HIAS has condemned this change. The administration, HIAS’s president, Mark Hetfield, said, is “betraying the commitments we made after World War II — followed by decades of bipartisan support — to ensure that the world never again turns its back on innocent people seeking safety.”

A year and a half ago, Mr. Hetfield spoke about the Syrian refugees at Temple Emeth. Then, he was advocating for refugees. Now, he and his organization must also advocate against an administration that wants to limit refugees and demonize immigrants.

But being at odds with the White House has only increased attraction that Temple Emeth members feel toward HIAS.

After the election, Dan and Laura Kirsch, each a former president of the congregation, wanted to do something. They met with Rabbi Sirbu as they searched for appropriate action.

A young Peter Adler hides behind his mother and his brother, Frank, in 1940.
A young Peter Adler hides behind his mother and his brother, Frank, in 1940.

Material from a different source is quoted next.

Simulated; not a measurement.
{"formula": "Ag2ZnI4", "space_group": "Pmn2_1", "property": "relaxed structure and formation energy", "method": {"name": "r²SCAN+rVV10", "program": "our DFT code", "known_error": "On compounds with a large volume per atom in our tests, it missed measured formation enthalpies by 0.06 eV per atom and volumes by 1.7% on average. Its competing phases and elements may have used any of our builds. Put on one zero, their energies agreed within 0.13 meV per atom in nine of ten, but about one magnetic run in fifty ended in another state."}, "notes": ["A learned potential took the relaxation's first steps, and DFT finished it. No distortion of lower symmetry was looked for, except any that an order of spins or orbitals brings, so the crystal may be unstable against one.", "The values with spin–orbit coupling rest on a further run, with no atom moved. All the others leave it out. In our tests on six compounds, our DFT code and VASP differed by 0.01 eV per atom on average in the coupling's effect on the formation energy.", "The hull is built from a list of measured and predicted phases of these elements, in the same method. Most of those were relaxed by a learned potential and then loosely by DFT, which in a few left the potential's cell as it was.", "In our tests the cohesive energies of 22 transition metals missed by 0.4 eV per atom on average, and a compound carries its elements' errors in proportion.", "A label such as I1 counts that element's sites, in the structure's order.", "The formation energy is relative to fcc Ag, hcp Zn and solid I₂.", "r²SCAN+rVV10 puts Cu's and Ag's filled d levels too high, so such a compound's gap is typically 1 to 2 eV too narrow, and can close.", "With spin–orbit coupling a gap in r²SCAN+rVV10 is usually too narrow, so it needn't be nearer the real one than the gap without."], "caution": "Some of these results are doubtful; see the notes after them.", "structure": {"cell": {"a": 8.817, "b": 7.617, "c": 7.245}, "sites": [["Ag", "4b", 0.2451, 0.1829, 0], ["Zn", "2a", 0, 0.6758, 0.0072], ["I", "2a", 0, 0.3639, 0.1619], ["I", "2a", 0, 0.6407, 0.6486], ["I", "4b", 0.2525, 0.8264, 0.1117]], "relaxed_in": "r²SCAN+rVV10", "before_relaxation": {"source": "a calculated one from the Materials Project", "space_group": "Pmn2_1", "cell": {"a": 9.085, "b": 7.674, "c": 7.343}, "sites": [["Ag", "4b", 0.2465, 0.1756, 0], ["Zn", "2a", 0, 0.6715, 0.0035], ["I", "2a", 0, 0.3561, 0.1451], ["I", "2a", 0, 0.6564, 0.6465], ["I", "4b", 0.2446, 0.8207, 0.1139]]}}, "values": {"formation_energy_eV_per_atom": -0.435, "energy_above_hull_meV_per_atom": 7, "cohesive_energy_eV_per_atom": 2.41, "band_gap_eV": 2.52, "gap_is_direct": true, "least_direct_gap_eV": 2.52, "density_g_per_cm3": 5.38, "volume_Å3_per_atom": 34.76, "magnetic_order": "none", "formation_energy_with_spin_orbit_eV_per_atom": -0.419, "band_gap_with_spin_orbit_eV": 2.28, "least_direct_gap_with_spin_orbit_eV": 2.28, "dimensions_of_bonding": 3, "is_polar": true, "nearest_neighbours_Å": {"Zn–I": 2.61, "Ag–I": 2.81}, "neighbours": {"Ag": "4 I (1 at 2.81, 1 at 2.82 and 2 at 2.83 Å) [AgI₄ tetrahedron, angles 103 to 116°]", "Zn": "4 I (1 at 2.61, 2 at 2.62 and 1 at 2.63 Å) [ZnI₄ tetrahedron, angles 106 to 117°]", "I1": "1 Zn at 2.63 Å and 2 Ag at 2.82 Å", "I2": "1 Zn at 2.61 Å and 2 Ag at 2.83 Å", "I3": "1 Zn at 2.62 Å and 2 Ag at 2.81 and 2.83 Å"}, "lowest_mixture_of_other_formulas": [{"formula": "AgI", "space_group": "P6_3mc", "share_of_atoms": 0.571, "formation_energy_eV_per_atom": -0.269, "structure_is_from": "the Materials Project"}, {"formula": "ZnI2", "space_group": "I4_1/acd", "share_of_atoms": 0.429, "formation_energy_eV_per_atom": -0.673, "structure_is_from": "the Materials Project"}], "energy_above_that_mixture_meV_per_atom": 7}, "notes_on_the_results": {"notes": ["Through its 4 I, Ag shares corners with 4 Ag (Ag–I–Ag 100 to 108°) and 4 Zn. Through its 4 I, Zn shares corners with 8 Ag.", "Another structure of this formula, one built by analogy with a form of Ag₂HgI₄, in space group I-4, lies 4 meV per atom below the crystal, which counts as a tie, and has nearly the same volume.", "The relaxed crystal is itself among the listed phases, one from the Materials Project, and the Materials Project or the COD lists a sample in its space group.", "No moments survive from a start with parallel spins.", "The band gap is direct, at Γ."]}, "run_times": {"relaxation_and_ground_state": ["Our DFT code, r²SCAN+rVV10 single point, 2 runs (14 atoms): 22 s (3×3×3 k-mesh) and 34 s (24 k-points, spin-polarised) on 4 vCPUs (AMD EPYC).", "Our DFT code, r²SCAN+rVV10 single point (14 atoms, 96 k-points): 16 s on 16 vCPUs (AMD EPYC).", "Our DFT code, r²SCAN+rVV10 relaxation (14 atoms, 24 k-points, 6 steps): 25 s on 16 vCPUs (AMD EPYC).", "Our DFT code, r²SCAN+rVV10 single point with band energies (14 atoms, 24 k-points, bands at 57 k-points): 22 s on 16 vCPUs (AMD EPYC).", "Our DFT code, r²SCAN+rVV10 single point with band energies (14 atoms, 24 k-points, bands at 4 k-points): 28 s on 4 vCPUs (AMD EPYC).", "Our DFT code, r²SCAN+rVV10+SOC single point with band energies, 2 runs (14 atoms, 3×3×3 k-mesh): 26 s (with a search for the band edges over many further k-points) and 31 s (bands at 11 k-points) on 16 vCPUs (AMD EPYC).", "Together these used 38 vCPU-minutes."]}}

“Funny you should ask,” he told them. “I have a request here from HIAS to support their rally.”

And so the Kirschs organized a bus from Teaneck to the rally, held in lower Manhattan, in sight of the Statue of Liberty. Nearly 50 people went, most from Temple Emeth; some came from nearby Congregation Beth Sholom.

“That showed the interest was there,” Mr. Kirsch said.

“It was really important that we step up,” Mrs. Kirsch said.

“When Trump announced his travel ban, all I could see in my head was the picture of the Saint Louis coming into the harbor with the children lining the rail — and being turned away,” she said.

“That can’t happen here again. That’s not who we are.”

Mr. Kirsch said his perspective on immigration also has been shaped by the years he was on the Hackensack Board of Education.

“I saw firsthand the problems of children who came here at a young age,” he said. Those are the young people known as the Dreamers. “We educated them. They’re great kids. They’re really Americans because they know no other country. To see them ending up with dead ends after graduation because they couldn’t get jobs and couldn’t afford to go to college — it’s an outrage. They were some of our best and nicest kids, forced into the shadows through no fault of their own.”

Temple Emeth members rally with HIAS in Manhattan in February.
Temple Emeth members rally with HIAS in Manhattan in February.

The Trump administration’s promise to arrest illegal immigrants is having an impact on Hackensack, he said. “Business is off dramatically. People are afraid to come out. The police report that they are not getting reports of crimes because they are afraid.”

The Kirschs have been members of Temple Emeth for a long time. They joined in 1970. “Temple Emeth historically always had a very strong social action and civil rights presence going back to the civil rights movement and the Vietnam era,” Mr. Kirsch said.

“If you look at what’s going on in the world today, the young people, in their twenties and thirties and forties — we’re in our seventies — are getting more and more active politically for issues and causes, and immigration is one of them. Temple Emeth is ready to step up and take its place as one of the institutions supporting human rights.”

What does this mean going forward?

Temple Emeth’s social action committee met Sunday morning and began putting together a program that will look at the issues of refugees and Dreamers. The program likely will feature attorneys from the synagogue who will discuss the legal issues. It will lead to a discussion of how people can take action in their communities. Mr. Kirsch noted an effort in Hackensack to declare the city a welcoming community to immigrants.